Aim of the exercise: According to the message on Unicode issues, in which national character sets do the problems manifest quite well?

Document passage:
[Date Prev][Date Next][Thread Prev][Thread Next][Date Index][Thread Index]

Re: Issues with Unicode

This page is part of the web mail archives of SRFI 91 from before July 7th, 2015. The new archives for SRFI 91 contain all messages, not just those from before July 7th, 2015.



A few nits to an otherwise well-reasoned argument:

Jonathan S. Shapiro scripsit:

> A note: I'm assuming in all of this that scheme will move to an
> international character set. The problems I am about to discuss do not
> manifest in a system implementing only a 7-bit or 8-bit character set.

But they do manifest quite well in 16-bit and 24-bit national character
sets, so even avoiding Unicode doesn't avoid the problem.

> If we have a resynchronization mechanism, and the implementation chooses
> to provide legacy support for the ISO-10656 legacy character planes,

There's no reason for anyone to do that.  By agreement between ISO
and the Unicode Consortium (both of which have to agree to get any
character into either standard), those planes will never be used
for anything.  (As I mentioned before, I'm willing to back this
judgment with real money.)

> then the implementation must provide up to 11 characters of "push
> back" (6 good ones and 5 bad ones). In the absence of legacy planes, I
> believe (but check me) that 7 characters of push-back is sufficient.

The data:
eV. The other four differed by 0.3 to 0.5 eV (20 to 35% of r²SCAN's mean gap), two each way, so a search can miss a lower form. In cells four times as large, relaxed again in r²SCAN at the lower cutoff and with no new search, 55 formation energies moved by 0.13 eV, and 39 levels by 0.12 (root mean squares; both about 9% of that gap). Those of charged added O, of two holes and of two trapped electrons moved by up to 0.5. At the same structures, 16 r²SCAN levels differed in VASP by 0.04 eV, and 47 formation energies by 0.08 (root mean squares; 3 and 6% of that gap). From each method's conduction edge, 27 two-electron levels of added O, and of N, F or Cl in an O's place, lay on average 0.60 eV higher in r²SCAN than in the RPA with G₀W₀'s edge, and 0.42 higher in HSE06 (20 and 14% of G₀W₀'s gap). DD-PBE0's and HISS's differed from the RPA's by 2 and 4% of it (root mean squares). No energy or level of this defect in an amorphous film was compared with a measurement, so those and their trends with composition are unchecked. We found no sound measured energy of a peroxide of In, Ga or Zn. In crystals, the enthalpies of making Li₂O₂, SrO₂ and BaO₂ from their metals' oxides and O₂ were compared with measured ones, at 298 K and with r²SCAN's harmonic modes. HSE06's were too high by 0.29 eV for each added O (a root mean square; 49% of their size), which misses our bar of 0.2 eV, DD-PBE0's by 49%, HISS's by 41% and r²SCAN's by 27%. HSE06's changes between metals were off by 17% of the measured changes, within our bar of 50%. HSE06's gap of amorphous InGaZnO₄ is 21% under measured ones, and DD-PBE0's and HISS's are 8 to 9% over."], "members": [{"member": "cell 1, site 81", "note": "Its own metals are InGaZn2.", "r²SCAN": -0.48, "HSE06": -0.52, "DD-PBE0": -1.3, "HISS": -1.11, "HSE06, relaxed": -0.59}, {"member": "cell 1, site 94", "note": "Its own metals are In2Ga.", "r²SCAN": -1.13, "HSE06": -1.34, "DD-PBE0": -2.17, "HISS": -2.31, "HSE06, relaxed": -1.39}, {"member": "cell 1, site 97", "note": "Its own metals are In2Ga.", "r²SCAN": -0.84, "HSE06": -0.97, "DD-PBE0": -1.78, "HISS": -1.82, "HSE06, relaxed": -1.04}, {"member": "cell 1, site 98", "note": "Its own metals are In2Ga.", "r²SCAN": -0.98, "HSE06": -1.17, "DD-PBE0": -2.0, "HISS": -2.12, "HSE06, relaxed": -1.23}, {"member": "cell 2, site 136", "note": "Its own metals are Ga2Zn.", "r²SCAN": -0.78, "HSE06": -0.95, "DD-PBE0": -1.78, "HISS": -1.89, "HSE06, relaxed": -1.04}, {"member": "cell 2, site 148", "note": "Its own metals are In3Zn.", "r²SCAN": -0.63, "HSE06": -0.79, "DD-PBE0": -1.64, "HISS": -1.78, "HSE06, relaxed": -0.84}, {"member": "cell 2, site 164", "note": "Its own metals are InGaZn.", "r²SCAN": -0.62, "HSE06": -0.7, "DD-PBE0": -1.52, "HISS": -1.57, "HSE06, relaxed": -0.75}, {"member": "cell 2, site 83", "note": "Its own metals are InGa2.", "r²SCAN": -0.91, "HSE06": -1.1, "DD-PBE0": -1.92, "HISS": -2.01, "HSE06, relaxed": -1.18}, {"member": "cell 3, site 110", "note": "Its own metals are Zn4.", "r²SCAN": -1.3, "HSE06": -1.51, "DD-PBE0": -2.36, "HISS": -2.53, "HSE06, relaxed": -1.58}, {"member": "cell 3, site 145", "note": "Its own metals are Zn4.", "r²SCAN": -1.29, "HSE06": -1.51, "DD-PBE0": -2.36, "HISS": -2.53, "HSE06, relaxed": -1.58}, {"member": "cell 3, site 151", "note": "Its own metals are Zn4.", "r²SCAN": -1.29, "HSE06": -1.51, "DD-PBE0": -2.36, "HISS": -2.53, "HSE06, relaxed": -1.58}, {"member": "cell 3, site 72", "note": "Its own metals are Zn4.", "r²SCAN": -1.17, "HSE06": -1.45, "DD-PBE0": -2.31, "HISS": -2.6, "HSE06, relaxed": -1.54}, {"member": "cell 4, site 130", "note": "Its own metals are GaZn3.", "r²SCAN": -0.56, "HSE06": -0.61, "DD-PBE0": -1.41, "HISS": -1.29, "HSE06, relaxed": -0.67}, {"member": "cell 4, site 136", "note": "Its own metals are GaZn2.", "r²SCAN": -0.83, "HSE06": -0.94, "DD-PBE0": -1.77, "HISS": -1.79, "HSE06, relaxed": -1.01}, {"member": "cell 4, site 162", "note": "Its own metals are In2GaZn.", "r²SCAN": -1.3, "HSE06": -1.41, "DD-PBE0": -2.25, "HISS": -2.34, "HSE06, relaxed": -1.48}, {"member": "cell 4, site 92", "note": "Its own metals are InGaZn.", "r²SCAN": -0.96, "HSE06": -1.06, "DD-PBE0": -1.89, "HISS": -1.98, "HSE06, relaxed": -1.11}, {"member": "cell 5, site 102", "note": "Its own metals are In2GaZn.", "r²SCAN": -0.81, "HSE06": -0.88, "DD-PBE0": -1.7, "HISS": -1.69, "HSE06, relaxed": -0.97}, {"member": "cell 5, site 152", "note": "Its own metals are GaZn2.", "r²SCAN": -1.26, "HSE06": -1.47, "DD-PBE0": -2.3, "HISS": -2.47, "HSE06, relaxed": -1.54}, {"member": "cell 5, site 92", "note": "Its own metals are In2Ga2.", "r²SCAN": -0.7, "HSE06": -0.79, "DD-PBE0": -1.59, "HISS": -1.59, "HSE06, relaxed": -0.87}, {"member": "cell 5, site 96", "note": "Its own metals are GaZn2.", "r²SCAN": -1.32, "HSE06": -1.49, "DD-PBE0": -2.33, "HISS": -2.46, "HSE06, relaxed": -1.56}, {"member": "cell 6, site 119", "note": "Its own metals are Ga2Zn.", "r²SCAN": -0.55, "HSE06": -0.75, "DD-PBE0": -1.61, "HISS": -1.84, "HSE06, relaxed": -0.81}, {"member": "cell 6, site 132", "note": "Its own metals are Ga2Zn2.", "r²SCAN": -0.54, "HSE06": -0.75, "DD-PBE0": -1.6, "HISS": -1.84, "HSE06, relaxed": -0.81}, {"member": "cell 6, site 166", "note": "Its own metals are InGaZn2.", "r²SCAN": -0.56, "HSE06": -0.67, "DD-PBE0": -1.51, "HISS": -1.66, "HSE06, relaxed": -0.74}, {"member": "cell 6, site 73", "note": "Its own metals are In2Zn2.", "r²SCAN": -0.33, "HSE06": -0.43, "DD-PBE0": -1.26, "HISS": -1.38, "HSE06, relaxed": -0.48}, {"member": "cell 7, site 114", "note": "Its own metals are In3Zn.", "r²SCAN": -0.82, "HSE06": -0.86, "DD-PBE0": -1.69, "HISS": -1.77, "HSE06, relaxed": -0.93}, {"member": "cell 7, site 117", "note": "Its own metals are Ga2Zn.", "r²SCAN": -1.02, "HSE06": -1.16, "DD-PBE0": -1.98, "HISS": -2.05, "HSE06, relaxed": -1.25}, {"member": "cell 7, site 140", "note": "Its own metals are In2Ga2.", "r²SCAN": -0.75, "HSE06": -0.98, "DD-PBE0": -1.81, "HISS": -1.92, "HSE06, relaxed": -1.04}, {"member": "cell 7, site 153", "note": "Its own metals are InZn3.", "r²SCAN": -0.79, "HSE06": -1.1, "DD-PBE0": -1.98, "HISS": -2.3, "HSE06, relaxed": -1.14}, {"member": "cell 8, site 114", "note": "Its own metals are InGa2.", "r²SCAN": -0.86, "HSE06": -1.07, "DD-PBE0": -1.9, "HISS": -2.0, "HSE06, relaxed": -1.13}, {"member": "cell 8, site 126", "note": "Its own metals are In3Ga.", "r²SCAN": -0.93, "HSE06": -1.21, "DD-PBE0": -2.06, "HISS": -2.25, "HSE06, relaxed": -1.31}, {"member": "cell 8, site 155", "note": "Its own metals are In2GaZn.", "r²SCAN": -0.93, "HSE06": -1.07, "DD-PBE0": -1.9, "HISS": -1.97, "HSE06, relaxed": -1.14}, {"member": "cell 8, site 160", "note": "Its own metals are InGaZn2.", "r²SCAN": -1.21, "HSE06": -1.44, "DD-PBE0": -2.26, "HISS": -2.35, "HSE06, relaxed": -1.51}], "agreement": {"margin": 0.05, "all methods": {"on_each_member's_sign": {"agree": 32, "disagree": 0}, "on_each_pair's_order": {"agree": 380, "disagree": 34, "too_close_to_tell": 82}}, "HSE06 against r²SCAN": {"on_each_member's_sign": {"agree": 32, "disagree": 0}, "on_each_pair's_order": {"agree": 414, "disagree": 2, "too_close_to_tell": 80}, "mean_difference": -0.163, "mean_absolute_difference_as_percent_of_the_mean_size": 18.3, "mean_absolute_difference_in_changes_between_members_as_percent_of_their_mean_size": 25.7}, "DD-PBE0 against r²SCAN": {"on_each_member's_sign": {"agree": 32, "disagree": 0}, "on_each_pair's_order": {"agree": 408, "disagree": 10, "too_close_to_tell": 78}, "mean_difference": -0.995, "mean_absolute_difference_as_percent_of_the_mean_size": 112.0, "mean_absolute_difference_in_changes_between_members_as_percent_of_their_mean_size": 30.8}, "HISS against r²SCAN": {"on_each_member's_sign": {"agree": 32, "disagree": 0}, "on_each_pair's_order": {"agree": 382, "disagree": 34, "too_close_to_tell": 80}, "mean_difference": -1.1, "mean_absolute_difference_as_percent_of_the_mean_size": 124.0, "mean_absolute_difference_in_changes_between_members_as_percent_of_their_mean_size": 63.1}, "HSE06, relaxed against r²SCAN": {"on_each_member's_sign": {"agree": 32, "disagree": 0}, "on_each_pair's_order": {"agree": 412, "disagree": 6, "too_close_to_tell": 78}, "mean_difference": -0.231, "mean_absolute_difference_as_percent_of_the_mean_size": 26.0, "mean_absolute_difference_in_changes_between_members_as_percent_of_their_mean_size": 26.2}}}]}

Exercise solution: In 16-bit and 24-bit national character sets.